WHAT YOU SHOULD DO - From the listing below, output only the lines starting at the line that has "With DFT-PBEsol, we obtain for MoSi2-type" and ending at the line that has "With DFT-PBEsol, we obtain for a", exactly as they appear, ends included.
□ □ □ □
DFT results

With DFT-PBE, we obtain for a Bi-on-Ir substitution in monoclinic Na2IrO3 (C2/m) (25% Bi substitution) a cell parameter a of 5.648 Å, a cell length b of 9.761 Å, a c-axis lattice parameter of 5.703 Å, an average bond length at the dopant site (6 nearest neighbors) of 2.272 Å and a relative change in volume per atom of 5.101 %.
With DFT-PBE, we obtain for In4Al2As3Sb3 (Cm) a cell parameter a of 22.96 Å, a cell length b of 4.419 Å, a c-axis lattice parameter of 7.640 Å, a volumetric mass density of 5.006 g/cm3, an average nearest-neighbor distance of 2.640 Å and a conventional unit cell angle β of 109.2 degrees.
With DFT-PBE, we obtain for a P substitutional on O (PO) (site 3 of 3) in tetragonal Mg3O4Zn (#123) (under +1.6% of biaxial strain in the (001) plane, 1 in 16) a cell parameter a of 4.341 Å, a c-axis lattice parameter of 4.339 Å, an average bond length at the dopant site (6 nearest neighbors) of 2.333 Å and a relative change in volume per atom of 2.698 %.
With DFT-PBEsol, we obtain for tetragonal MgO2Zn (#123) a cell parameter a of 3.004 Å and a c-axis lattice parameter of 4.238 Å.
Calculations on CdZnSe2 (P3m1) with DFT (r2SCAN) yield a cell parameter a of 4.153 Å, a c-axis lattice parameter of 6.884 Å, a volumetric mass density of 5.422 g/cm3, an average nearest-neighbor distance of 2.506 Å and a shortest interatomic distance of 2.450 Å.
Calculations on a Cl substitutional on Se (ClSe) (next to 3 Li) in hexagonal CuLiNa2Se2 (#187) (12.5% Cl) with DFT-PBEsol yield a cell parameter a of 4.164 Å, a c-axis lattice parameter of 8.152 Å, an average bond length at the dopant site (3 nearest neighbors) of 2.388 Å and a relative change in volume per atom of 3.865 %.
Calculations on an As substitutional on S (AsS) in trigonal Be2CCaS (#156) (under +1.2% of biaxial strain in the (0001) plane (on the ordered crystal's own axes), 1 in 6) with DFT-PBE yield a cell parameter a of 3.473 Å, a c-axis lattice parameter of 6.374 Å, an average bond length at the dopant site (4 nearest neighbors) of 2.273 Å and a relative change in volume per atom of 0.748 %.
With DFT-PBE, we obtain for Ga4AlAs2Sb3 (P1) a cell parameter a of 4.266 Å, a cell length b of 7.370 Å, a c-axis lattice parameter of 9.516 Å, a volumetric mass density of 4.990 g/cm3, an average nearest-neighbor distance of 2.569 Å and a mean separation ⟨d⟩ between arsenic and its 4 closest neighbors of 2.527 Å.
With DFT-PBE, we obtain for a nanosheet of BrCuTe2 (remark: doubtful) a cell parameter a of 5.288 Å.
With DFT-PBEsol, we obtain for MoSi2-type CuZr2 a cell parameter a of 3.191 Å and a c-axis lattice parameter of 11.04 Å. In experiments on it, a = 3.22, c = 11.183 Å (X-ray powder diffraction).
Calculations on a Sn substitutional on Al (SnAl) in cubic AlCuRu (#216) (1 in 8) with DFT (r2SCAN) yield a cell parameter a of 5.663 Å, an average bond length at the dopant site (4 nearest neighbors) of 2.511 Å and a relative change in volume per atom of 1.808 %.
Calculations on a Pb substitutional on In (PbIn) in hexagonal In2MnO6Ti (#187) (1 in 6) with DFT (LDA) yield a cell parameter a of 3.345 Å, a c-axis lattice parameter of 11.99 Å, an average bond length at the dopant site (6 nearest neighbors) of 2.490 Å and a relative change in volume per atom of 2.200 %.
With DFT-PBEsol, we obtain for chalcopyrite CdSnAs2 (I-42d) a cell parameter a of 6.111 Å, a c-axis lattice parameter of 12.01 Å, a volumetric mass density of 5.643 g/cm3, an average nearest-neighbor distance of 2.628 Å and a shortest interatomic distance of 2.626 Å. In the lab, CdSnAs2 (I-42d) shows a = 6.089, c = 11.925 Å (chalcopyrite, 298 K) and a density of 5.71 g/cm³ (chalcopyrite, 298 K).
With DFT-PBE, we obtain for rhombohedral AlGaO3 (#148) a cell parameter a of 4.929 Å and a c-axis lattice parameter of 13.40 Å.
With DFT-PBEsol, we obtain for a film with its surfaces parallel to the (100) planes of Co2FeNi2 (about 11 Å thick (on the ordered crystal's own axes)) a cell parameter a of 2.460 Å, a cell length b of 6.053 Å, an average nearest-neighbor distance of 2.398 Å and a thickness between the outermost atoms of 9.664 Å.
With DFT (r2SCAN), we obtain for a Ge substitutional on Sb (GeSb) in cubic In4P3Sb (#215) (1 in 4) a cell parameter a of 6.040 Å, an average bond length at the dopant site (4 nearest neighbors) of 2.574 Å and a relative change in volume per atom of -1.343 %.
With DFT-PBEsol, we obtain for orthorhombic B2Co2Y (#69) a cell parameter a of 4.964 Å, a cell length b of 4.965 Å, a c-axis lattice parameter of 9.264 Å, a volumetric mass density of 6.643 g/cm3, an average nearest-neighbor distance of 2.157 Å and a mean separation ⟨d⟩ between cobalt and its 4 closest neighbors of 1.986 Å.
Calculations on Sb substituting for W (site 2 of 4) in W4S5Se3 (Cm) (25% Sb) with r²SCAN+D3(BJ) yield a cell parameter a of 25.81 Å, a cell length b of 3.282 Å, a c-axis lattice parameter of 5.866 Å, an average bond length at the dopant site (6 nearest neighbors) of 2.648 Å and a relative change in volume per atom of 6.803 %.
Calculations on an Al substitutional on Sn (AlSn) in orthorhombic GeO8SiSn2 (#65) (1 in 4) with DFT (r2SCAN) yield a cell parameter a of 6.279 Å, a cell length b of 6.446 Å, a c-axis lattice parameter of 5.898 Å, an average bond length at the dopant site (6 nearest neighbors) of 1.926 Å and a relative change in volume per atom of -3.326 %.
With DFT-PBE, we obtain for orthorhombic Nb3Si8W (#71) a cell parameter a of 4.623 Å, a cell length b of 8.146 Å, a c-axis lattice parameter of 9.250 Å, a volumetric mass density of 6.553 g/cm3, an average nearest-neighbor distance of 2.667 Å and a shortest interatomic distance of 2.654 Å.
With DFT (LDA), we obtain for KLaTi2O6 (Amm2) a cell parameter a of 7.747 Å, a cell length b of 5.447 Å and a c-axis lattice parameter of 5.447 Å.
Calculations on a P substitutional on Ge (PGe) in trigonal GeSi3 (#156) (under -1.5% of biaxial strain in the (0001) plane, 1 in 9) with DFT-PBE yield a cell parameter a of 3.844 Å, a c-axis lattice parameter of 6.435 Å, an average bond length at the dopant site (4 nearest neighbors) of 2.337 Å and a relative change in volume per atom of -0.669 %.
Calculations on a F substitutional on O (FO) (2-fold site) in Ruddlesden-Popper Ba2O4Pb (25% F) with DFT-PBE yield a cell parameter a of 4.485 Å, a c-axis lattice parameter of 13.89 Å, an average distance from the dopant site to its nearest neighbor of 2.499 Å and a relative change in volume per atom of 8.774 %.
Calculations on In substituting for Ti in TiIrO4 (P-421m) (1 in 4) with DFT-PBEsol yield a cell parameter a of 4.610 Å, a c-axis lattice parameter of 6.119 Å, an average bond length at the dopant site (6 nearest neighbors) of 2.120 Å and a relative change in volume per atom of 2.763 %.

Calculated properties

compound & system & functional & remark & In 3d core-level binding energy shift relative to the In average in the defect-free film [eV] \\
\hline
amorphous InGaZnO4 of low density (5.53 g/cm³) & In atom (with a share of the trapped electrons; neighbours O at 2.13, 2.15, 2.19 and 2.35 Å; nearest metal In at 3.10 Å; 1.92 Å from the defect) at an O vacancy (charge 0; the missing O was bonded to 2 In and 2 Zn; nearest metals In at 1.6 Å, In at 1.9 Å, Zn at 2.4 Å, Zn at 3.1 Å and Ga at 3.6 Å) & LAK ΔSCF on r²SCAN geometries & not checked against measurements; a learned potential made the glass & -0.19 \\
□ □ □ □
ANSWER SECTION -
With DFT-PBEsol, we obtain for MoSi2-type CuZr2 a cell parameter a of 3.191 Å and a c-axis lattice parameter of 11.04 Å. In experiments on it, a = 3.22, c = 11.183 Å (X-ray powder diffraction).
Calculations on a Sn substitutional on Al (SnAl) in cubic AlCuRu (#216) (1 in 8) with DFT (r2SCAN) yield a cell parameter a of 5.663 Å, an average bond length at the dopant site (4 nearest neighbors) of 2.511 Å and a relative change in volume per atom of 1.808 %.
Calculations on a Pb substitutional on In (PbIn) in hexagonal In2MnO6Ti (#187) (1 in 6) with DFT (LDA) yield a cell parameter a of 3.345 Å, a c-axis lattice parameter of 11.99 Å, an average bond length at the dopant site (6 nearest neighbors) of 2.490 Å and a relative change in volume per atom of 2.200 %.
With DFT-PBEsol, we obtain for chalcopyrite CdSnAs2 (I-42d) a cell parameter a of 6.111 Å, a c-axis lattice parameter of 12.01 Å, a volumetric mass density of 5.643 g/cm3, an average nearest-neighbor distance of 2.628 Å and a shortest interatomic distance of 2.626 Å. In the lab, CdSnAs2 (I-42d) shows a = 6.089, c = 11.925 Å (chalcopyrite, 298 K) and a density of 5.71 g/cm³ (chalcopyrite, 298 K).
With DFT-PBE, we obtain for rhombohedral AlGaO3 (#148) a cell parameter a of 4.929 Å and a c-axis lattice parameter of 13.40 Å.
With DFT-PBEsol, we obtain for a film with its surfaces parallel to the (100) planes of Co2FeNi2 (about 11 Å thick (on the ordered crystal's own axes)) a cell parameter a of 2.460 Å, a cell length b of 6.053 Å, an average nearest-neighbor distance of 2.398 Å and a thickness between the outermost atoms of 9.664 Å.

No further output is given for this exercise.